Glencore seeks to calm share helter-skelter

[miningmx.com] – GLENCORE was unaware of any undisclosed reasons why its stock soared in trade in Hong Kong and London today amid speculation that the $20bn company was partial to a takeover.

Shares in the group, which is currently seeking to reduce $30bn in net debt by $10bn – a process that includes selling certain businesses – rose as much as 20% in London and ended 72% higher in Hong Kong.

“The board confirms that it is not aware of any reasons for these price and volume movements or of any information which must be announced to avoid a false market in the company’s securities or of any inside information that needs to be disclosed,” it said in a statement to the Johannesburg Stock Exchange.

Shares in the company fell about 30% a week ago forcing its management to issue statements to the effect that it was liquid and could manage its debt in the current depressed state of the commodities market.

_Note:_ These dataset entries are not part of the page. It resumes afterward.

Measured properties

| composition | unit cell, experimental |
|---|---|
| AgBr | a = 5.77 Å |
| Ag2S (acanthite) | a = 4.23 Å, b = 6.93 Å, c = 7.86 Å |
| BaTi4O9 (orthorhombic) | a = 14.53 Å, b = 3.8 Å, c = 6.29 Å |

The share subsequently regained much of its lost ground over the progress of a week before today’s volatility.

Investec Securities said a takeover of the company was unlikely. “The current enterprise value of Glencore is $67.8bn which includes debt of $50.5bn. It is the debt that remains the issue,” the bank said.

Bloomberg News said on October that Singapore’s sovereign wealth fund, Japan’s Mitsui & Co and at least one Canadian pension fund have expressed interest in buying a minority stake in Glencore’s agriculture business. That business may be worth as much as $10bn, Sanford C. Bernstein & Co. said in a report on Monday.

“The belief that Glencore is having a “Lehman moment’ seems unfounded,” Paul Gait, an analyst at Bernstein, said in a note to investors cited by Bloomberg News.

“While the leverage is clearly of concern it is not anywhere near an immediate existential threat to the company – it is an issue that needs to be managed, and that is exactly what the company is doing,” he said.

Speculation that Glencore CEO, Ivan Glasenberg, was considering taking the company private in order to address its debt problems away from the public glare was also considered wide of the mark.